__Activity__: According to the text on Mark's account of the blind beggar near Jericho, about how far from Jerusalem, and in which direction, was the apostolic company placed?

__Supplied text__:
- Opening Delimiter -
The ability to perceive an image, a sound, a taste, a smell, a touch is part of what it means to be fully human. Those who cannot perceive in one or more of those ways are markedly disadvantaged, though such heroic figures as Helen Keller and Ludwig van Beethoven found impressive and noble ways around their disabilities.
 
A real difficulty is that many people with all five senses intact even so cannot "see" or "hear" or otherwise perceive a truth that is as close to them as their own skin. At Mark 4:12 we encounter this paradox: "Seeing they may see and not perceive; hearing they may hear and not understand" (see also Isaiah 6: 9-10).
 
It will be helpful to have all that in mind as the reading from Mark is considered.




WORKSHOP

By 10:46, Jesus and disciples have been placed by Mark's narrative in Jericho and are depicted as leaving it. (Matthew agrees with this itinerary [see Matthew 20:29ff], but Luke [see Luke 18: 35-43] has the incident happening as Jesus is approaching Jericho.) In any case, the apostolic company was placed about 12 miles northeast of Jerusalem and drawing ever closer. On the way out of Jericho, Mark's narrative says, there was an encounter between Jesus and a "blind mendicant" or beggar. Mark gave him a name: "the son of Timaeus" or Bar-Timaeus. C.S. Mann and other commentators would like us to take the naming as a sign of the story's authenticity, that such a man as named here represents an actual person in an actual historical event.
- Closing Delimiter -
__Data segment__:
- Opening Delimiter -
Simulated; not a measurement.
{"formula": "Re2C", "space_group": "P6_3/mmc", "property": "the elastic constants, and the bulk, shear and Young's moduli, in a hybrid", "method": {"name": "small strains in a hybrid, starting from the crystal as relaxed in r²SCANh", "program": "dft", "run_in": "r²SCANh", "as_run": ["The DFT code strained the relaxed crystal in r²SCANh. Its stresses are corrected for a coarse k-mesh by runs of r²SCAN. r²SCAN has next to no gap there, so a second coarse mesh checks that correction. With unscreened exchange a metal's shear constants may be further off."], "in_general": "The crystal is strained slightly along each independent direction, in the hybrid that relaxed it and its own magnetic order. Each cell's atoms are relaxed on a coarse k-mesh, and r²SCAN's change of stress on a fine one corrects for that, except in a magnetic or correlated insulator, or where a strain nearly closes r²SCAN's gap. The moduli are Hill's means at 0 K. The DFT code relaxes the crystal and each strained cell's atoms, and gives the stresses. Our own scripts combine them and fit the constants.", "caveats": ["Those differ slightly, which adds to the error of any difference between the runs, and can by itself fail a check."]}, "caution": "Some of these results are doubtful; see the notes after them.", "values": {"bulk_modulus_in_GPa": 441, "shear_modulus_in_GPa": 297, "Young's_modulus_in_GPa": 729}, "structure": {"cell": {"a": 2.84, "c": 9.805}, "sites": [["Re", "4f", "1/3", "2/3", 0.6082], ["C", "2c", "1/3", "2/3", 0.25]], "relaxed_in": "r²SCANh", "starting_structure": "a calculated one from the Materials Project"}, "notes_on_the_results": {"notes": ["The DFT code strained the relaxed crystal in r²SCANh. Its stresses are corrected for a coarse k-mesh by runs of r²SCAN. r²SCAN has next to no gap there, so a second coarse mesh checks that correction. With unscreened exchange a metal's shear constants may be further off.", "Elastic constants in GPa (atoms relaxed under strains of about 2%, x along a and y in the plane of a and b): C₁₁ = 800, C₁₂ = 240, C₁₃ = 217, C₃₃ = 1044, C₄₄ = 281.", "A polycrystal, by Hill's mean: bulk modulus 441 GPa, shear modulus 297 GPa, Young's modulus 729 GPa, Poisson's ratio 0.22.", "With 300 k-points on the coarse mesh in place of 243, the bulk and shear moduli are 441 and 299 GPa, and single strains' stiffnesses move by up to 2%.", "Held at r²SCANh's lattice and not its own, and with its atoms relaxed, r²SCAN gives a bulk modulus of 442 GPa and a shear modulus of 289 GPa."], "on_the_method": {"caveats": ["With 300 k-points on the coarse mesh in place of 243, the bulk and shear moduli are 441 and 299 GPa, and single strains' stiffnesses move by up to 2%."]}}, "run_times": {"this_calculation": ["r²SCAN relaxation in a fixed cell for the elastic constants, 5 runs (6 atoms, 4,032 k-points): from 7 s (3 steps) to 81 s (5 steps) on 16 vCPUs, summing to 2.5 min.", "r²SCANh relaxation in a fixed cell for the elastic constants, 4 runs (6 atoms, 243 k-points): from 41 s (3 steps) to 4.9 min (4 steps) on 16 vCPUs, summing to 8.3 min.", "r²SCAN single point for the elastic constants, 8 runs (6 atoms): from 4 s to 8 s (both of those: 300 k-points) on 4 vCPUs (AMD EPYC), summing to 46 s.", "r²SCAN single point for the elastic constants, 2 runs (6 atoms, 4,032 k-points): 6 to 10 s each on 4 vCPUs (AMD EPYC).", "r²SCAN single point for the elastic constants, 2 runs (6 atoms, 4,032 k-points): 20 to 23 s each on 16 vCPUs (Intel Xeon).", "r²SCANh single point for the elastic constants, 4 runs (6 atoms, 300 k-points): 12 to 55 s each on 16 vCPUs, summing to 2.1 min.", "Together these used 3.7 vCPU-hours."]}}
- Closing Delimiter -
__Solution for this exercise__: About 12 miles northeast of Jerusalem.